Check every line of the data and copy the ones where "about" appears.

┌──

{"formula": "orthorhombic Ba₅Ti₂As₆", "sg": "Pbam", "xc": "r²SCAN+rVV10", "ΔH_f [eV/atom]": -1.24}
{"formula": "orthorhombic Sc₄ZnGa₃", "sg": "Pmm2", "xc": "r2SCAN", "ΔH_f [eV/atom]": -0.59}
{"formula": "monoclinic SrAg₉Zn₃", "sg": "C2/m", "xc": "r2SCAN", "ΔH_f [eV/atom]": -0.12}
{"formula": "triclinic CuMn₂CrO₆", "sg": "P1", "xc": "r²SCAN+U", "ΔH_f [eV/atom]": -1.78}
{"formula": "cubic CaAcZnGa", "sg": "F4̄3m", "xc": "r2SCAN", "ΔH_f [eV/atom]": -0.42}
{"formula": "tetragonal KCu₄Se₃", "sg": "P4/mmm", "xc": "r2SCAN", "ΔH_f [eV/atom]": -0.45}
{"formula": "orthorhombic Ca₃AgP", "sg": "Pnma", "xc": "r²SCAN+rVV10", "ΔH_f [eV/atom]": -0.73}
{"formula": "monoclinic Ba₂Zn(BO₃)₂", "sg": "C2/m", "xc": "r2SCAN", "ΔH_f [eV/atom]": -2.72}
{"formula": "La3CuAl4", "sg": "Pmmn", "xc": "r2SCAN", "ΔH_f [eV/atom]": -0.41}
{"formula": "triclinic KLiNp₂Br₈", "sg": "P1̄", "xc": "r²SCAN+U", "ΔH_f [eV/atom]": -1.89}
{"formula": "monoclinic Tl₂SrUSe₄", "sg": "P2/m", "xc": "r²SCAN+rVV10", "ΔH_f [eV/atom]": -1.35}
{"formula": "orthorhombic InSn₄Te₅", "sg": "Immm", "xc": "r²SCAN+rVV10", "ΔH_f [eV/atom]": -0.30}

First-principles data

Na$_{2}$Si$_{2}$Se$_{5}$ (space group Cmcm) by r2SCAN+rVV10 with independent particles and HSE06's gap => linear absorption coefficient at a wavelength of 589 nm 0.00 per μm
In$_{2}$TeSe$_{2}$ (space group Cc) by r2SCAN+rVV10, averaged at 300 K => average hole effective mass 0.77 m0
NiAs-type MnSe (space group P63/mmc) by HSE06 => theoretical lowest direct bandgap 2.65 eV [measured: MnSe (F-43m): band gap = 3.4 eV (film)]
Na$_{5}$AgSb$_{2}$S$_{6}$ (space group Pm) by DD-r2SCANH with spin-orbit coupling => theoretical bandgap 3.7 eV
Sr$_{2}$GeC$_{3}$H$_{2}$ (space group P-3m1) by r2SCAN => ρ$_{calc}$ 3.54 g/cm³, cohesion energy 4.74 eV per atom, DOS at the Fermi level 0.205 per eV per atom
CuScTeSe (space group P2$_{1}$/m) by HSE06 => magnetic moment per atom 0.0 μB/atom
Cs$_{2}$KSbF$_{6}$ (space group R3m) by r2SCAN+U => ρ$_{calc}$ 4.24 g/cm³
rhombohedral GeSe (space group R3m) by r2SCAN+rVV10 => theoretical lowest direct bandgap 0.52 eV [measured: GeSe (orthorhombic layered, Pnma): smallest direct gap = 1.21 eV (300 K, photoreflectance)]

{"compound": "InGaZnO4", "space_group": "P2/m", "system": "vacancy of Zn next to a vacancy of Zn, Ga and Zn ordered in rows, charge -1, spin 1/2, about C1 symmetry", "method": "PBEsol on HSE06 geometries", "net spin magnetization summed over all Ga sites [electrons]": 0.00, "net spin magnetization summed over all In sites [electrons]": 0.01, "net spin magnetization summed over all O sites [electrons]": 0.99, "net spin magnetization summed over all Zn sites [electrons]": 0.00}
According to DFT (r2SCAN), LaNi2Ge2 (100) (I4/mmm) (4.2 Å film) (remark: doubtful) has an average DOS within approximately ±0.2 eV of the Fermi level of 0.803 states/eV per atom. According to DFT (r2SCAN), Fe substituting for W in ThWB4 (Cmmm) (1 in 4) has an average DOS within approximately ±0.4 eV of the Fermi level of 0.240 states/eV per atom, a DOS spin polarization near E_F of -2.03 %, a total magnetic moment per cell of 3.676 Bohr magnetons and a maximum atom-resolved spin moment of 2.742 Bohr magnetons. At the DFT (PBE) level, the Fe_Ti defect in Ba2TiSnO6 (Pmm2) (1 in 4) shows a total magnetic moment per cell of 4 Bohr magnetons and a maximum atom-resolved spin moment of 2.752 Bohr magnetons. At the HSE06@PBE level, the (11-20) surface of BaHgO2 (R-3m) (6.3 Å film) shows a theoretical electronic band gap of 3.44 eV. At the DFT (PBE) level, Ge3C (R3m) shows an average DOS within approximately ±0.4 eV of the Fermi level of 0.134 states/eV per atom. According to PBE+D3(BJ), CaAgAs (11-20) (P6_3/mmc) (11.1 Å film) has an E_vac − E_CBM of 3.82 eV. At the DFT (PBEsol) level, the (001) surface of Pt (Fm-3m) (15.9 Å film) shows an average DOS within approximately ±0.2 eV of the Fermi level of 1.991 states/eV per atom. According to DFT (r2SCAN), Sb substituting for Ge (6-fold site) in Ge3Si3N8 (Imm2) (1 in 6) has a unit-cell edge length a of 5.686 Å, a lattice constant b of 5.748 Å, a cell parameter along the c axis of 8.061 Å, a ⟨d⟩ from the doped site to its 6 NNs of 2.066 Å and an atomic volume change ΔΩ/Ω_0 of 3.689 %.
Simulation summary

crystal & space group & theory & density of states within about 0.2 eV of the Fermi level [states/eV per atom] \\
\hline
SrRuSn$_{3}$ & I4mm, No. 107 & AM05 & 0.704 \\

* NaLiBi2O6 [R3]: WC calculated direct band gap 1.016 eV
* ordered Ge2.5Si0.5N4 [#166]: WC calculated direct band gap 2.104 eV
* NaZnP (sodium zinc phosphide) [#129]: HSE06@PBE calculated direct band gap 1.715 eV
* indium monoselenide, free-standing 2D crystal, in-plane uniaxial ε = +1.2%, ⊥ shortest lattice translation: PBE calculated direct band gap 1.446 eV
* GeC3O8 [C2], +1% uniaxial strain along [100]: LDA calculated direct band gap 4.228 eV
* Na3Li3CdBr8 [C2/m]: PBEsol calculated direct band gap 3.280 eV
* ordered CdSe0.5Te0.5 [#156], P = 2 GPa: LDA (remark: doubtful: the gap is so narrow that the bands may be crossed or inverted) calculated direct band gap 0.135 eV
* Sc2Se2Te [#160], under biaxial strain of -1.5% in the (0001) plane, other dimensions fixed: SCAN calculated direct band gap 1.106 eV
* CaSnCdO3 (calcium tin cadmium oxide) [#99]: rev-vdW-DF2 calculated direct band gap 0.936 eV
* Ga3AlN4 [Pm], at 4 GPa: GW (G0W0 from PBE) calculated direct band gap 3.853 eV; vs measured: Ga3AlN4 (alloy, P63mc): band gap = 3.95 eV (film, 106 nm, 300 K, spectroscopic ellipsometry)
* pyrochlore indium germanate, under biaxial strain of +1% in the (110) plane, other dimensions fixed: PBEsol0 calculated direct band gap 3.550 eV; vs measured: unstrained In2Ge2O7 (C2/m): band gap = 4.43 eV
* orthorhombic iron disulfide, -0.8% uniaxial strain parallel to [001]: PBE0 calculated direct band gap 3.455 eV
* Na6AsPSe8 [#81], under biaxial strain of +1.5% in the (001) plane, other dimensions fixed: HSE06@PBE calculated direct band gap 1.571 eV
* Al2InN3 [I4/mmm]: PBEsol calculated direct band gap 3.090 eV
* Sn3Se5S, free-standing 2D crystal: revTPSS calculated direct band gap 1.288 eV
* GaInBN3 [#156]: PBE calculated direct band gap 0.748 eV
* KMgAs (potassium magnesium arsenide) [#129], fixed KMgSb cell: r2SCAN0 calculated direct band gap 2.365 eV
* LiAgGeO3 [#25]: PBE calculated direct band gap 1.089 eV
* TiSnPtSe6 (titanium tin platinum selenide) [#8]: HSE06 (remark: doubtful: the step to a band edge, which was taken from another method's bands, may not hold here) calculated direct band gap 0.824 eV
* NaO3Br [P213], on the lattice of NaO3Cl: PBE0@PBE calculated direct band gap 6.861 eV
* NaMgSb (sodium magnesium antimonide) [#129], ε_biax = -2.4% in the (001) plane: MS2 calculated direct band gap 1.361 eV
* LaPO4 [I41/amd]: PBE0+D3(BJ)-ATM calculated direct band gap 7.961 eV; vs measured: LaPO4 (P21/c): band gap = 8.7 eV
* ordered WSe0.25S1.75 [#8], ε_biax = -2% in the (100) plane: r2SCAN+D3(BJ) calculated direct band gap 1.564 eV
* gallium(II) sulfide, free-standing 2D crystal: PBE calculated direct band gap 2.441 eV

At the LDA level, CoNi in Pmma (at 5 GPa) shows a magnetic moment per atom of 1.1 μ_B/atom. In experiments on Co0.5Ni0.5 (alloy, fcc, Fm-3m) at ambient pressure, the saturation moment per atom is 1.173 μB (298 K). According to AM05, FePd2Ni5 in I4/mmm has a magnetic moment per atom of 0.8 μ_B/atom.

└──

> [Written reply]
{"compound": "InGaZnO4", "space_group": "P2/m", "system": "vacancy of Zn next to a vacancy of Zn, Ga and Zn ordered in rows, charge -1, spin 1/2, about C1 symmetry", "method": "PBEsol on HSE06 geometries", "net spin magnetization summed over all Ga sites [electrons]": 0.00, "net spin magnetization summed over all In sites [electrons]": 0.01, "net spin magnetization summed over all O sites [electrons]": 0.99, "net spin magnetization summed over all Zn sites [electrons]": 0.00}
crystal & space group & theory & density of states within about 0.2 eV of the Fermi level [states/eV per atom] \\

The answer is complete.